1. Oil and Gas Journal – The pace of oil drilling could slow in the Bakken formation in North Dakota and also in the Eagle Ford shale in South Texas if US prices were to drop below $80/bbl for a sustained period, said Baker Hughes Inc.’s president and chief executive officer.
“I think the shoe’s dropping in South Texas, no doubt about it,” Martin S. Craighead said during a July 20 second-quarter Baker Hughes earnings conference call. “I’m a little bit more concerned about the Bakken than I am (about) the Permian [basin],” he said.
Separately, Barclays Capital analyst Amrita Sen wrote in a July 10 research note that North Dakota might be experiencing a slowdown after the state has repeatedly reported record drilling. Both the Bakken and Eagle Ford have contributed to the US rig count and oil production statistics.
“The largest drillers in the Bakken are all reducing their rig counts this month, although none acknowledge a change in drilling plans,” Sen said, citing a sharp drop in oil prices during June. That oil price drop cast doubts about the viability of shale production at prices below $80/bbl.
“Horizontal drilling is expensive, as drilling levels must be maintained sufficiently to veil the effect of steep decline rates,” Sen said. “The technique is particularly intensive in the use of fracturing crews and other oil service industry inputs.”
North Dakota’s Industrial Commission showed 210 rigs operated in the state during early July, down by 5 from June levels. State oil regulators have said they do not expect a constant climb in the rig count.
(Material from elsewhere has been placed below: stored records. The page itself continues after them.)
Within r²SCAN, Sc2RuZn3 (No. 194) is found to have a CIELAB lightness of 80, an a* (CIELAB colour) of 0.00, a color parameter b* of 1 and a metric chroma C*ab of 1.
Within r²SCAN, Ag6ZnGa8 (R-3) is found to have a CIELAB lightness of 90, an a* (CIELAB colour) of 0.00, a color parameter b* of 0.00 and a metric chroma C*ab of 0.00.
Within r²SCAN, BaLa2MgRu (P4/mmm) is found to have a CIELAB lightness of 78, an a* (CIELAB colour) of 0.00, a color parameter b* of 6 and a metric chroma C*ab of 6.
SrMg2Zn9 (No. 166) was studied in r²SCAN, where its CIELAB lightness equals 88, its a* (CIELAB colour) equals -1, its color parameter b* equals -2 and its metric chroma C*ab equals 2.
La2Ni2Ge2C (C2/m) was studied in r²SCAN, where its CIELAB lightness equals 75, its a* (CIELAB colour) equals -2, its color parameter b* equals 7 and its metric chroma C*ab equals 7.
Within r²SCAN, Hf4NiC2 (No. 63) is found to have a CIELAB lightness of 73, an a* (CIELAB colour) of -1, a color parameter b* of 7 and a metric chroma C*ab of 7.
Within r²SCAN, Sr3Ni4Cu4 (No. 217) is found to have a CIELAB lightness of 79, an a* (CIELAB colour) of 3, a color parameter b* of -1 and a metric chroma C*ab of 3.
Within r2SCAN+rVV10, Au3HfTe4 (No. 215) is found to have a CIELAB lightness of 66, an a* (CIELAB colour) of -4, a color parameter b* of -1 and a metric chroma C*ab of 4.
Li5ScSn6 (No. 10) was studied in r²SCAN, where its CIELAB lightness equals 86, its a* (CIELAB colour) equals 0.00, its color parameter b* equals 3 and its metric chroma C*ab equals 3.
Within r²SCAN, Ca2Pt4AgSn3 (No. 115) is found to have a CIELAB lightness of 80, an a* (CIELAB colour) of 3, a color parameter b* of 15 and a metric chroma C*ab of 15.
SrRhC2 (No. 38) was studied in r²SCAN, where its CIELAB lightness equals 74, its a* (CIELAB colour) equals -5, its color parameter b* equals 6 and its metric chroma C*ab equals 8.
UFe2Ni (No. 123) was studied in r²SCAN, where its CIELAB lightness equals 80, its a* (CIELAB colour) equals 1, its color parameter b* equals 4 and its metric chroma C*ab equals 4.
Within r²SCAN, Sr2Au3In4Bi (No. 115) is found to have a CIELAB lightness of 80, an a* (CIELAB colour) of 2, a color parameter b* of 1 and a metric chroma C*ab of 2.
Within r²SCAN, Sc3P2Se (No. 164) is found to have a CIELAB lightness of 63, an a* (CIELAB colour) of 2, a color parameter b* of -3 and a metric chroma C*ab of 4.
Within r²SCAN, ScRhCu2 (No. 139) is found to have a CIELAB lightness of 75, an a* (CIELAB colour) of 1, a color parameter b* of -1 and a metric chroma C*ab of 1.
Rh7Bi4S4 (No. 12) was studied in r²SCAN, where its CIELAB lightness equals 76, its a* (CIELAB colour) equals -1, its color parameter b* equals 2 and its metric chroma C*ab equals 2.
Within r²SCAN, BaNi2P4 (No. 70) is found to have a CIELAB lightness of 71, an a* (CIELAB colour) of -2, a color parameter b* of 2 and a metric chroma C*ab of 3.
NbRhGa (No. 189) was studied in r²SCAN, where its CIELAB lightness equals 81, its a* (CIELAB colour) equals -2, its color parameter b* equals 4 and its metric chroma C*ab equals 4.
Nb2VRu9 (No. 123) was studied in r²SCAN, where its CIELAB lightness equals 85, its a* (CIELAB colour) equals 0.00, its color parameter b* equals -3 and its metric chroma C*ab equals 3.
SrZn2Bi2 (No. 69) was studied in r2SCAN+rVV10, where its CIELAB lightness equals 79, its a* (CIELAB colour) equals -2, its color parameter b* equals -2 and its metric chroma C*ab equals 2.
Hf4CuC2 (No. 63) was studied in r²SCAN, where its CIELAB lightness equals 70, its a* (CIELAB colour) equals 3, its color parameter b* equals 4 and its metric chroma C*ab equals 5.
Cu6AuZn (P-6m2) was studied in r²SCAN, where its CIELAB lightness equals 88, its a* (CIELAB colour) equals 0.00, its color parameter b* equals 7 and its metric chroma C*ab equals 7.
Within r²SCAN, SrPtAu (No. 74) is found to have a CIELAB lightness of 81, an a* (CIELAB colour) of 1, a color parameter b* of 6 and a metric chroma C*ab of 6.
Ca3PtGe3 (No. 12) was studied in r²SCAN, where its CIELAB lightness equals 70, its a* (CIELAB colour) equals 0.00, its color parameter b* equals -3 and its metric chroma C*ab equals 3.
Within r²SCAN, La2ScPt3Sn4 (No. 115) is found to have a CIELAB lightness of 74, an a* (CIELAB colour) of 0.00, a color parameter b* of 0.00 and a metric chroma C*ab of 0.00.
Y3Ni3Ga (No. 63) was studied in r²SCAN, where its CIELAB lightness equals 79, its a* (CIELAB colour) equals 0.00, its color parameter b* equals 1 and its metric chroma C*ab equals 1.
Within r²SCAN, Ti6O (No. 65) is found to have a CIELAB lightness of 81, an a* (CIELAB colour) of -1, a color parameter b* of 2 and a metric chroma C*ab of 3.
Within r²SCAN, LaRuSn3 (No. 223) is found to have a CIELAB lightness of 78, an a* (CIELAB colour) of 1, a color parameter b* of 5 and a metric chroma C*ab of 5.
TbCd (No. 221) was studied in r²SCAN, where its CIELAB lightness equals 75, its a* (CIELAB colour) equals 1, its color parameter b* equals 2 and its metric chroma C*ab equals 2.
Within r²SCAN, CaCuZn (Imm2) is found to have a CIELAB lightness of 87, an a* (CIELAB colour) of -3, a color parameter b* of 5 and a metric chroma C*ab of 5.
PtCu2Al6 (No. 71) was studied in r²SCAN, where its CIELAB lightness equals 76, its a* (CIELAB colour) equals 27, its color parameter b* equals 14 and its metric chroma C*ab equals 30.
YZr4S8 (No. 166) was studied in r²SCAN, where its CIELAB lightness equals 57, its a* (CIELAB colour) equals -6, its color parameter b* equals -17 and its metric chroma C*ab equals 18.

“What we expect is a bit of a saw-tooth pattern in our rig count as newbuilt rigs are brought in,” Lynn Helms, director of NDIC’s oil and gas division, told Reuters earlier this month. “Once they’re up and operating, then older, inefficient rigs will be moved out.”
2. Natural-gas production from shale formations rose in May on increased supplies from the Marcellus deposit even after prices fell to a 10-year low, Energy Department data show.
Total output from shale formations in the continental U.S. averaged 25.58 billion cubic feet a day in May, 24 percent higher than a year earlier and up 1.7 percent from April, according to slides that accompany a presentation the department will make to Congress Aug. 1. Shale production has gained 5.7 percent this year.
May output from the Marcellus shale in the eastern U.S. averaged 6.85 bcf a day, up 6.4 percent from the previous month and gained 28 percent during the first five months of the year. May 2011 production averaged 3.37 bcf daily.
Haynesville shale output in Louisiana and Texas averaged 6.92 bcf a day, down from 6.93 billion in April. Production from the region has declined 2.4 percent this year. Output averaged 6.43 billion cubic feet a day in May 2011.
Output at the Barnett shale in Texas was 4.67 bcf daily, from 4.66 billion in April, department data show. Production dropped 1.7 percent versus May 2011.
The average for Eagle Ford shale gas output in southern Texas was 1.52 billion cubic feet a day in May, up from 1.51 billion the previous month. Production has gained 6.3 percent this year. Output averaged 820 million cubic feet a day a year ago.
WSJ – China’s other state-controlled oil and natural gas companies will likely seek their own increasingly ambitious deals amid stagnant energy supplies at home and pressure from both Beijing and investors to add to reserves, according to industry watchers. The result could be higher prices industrywide for lucrative producing properties, as sellers hold out for better offers.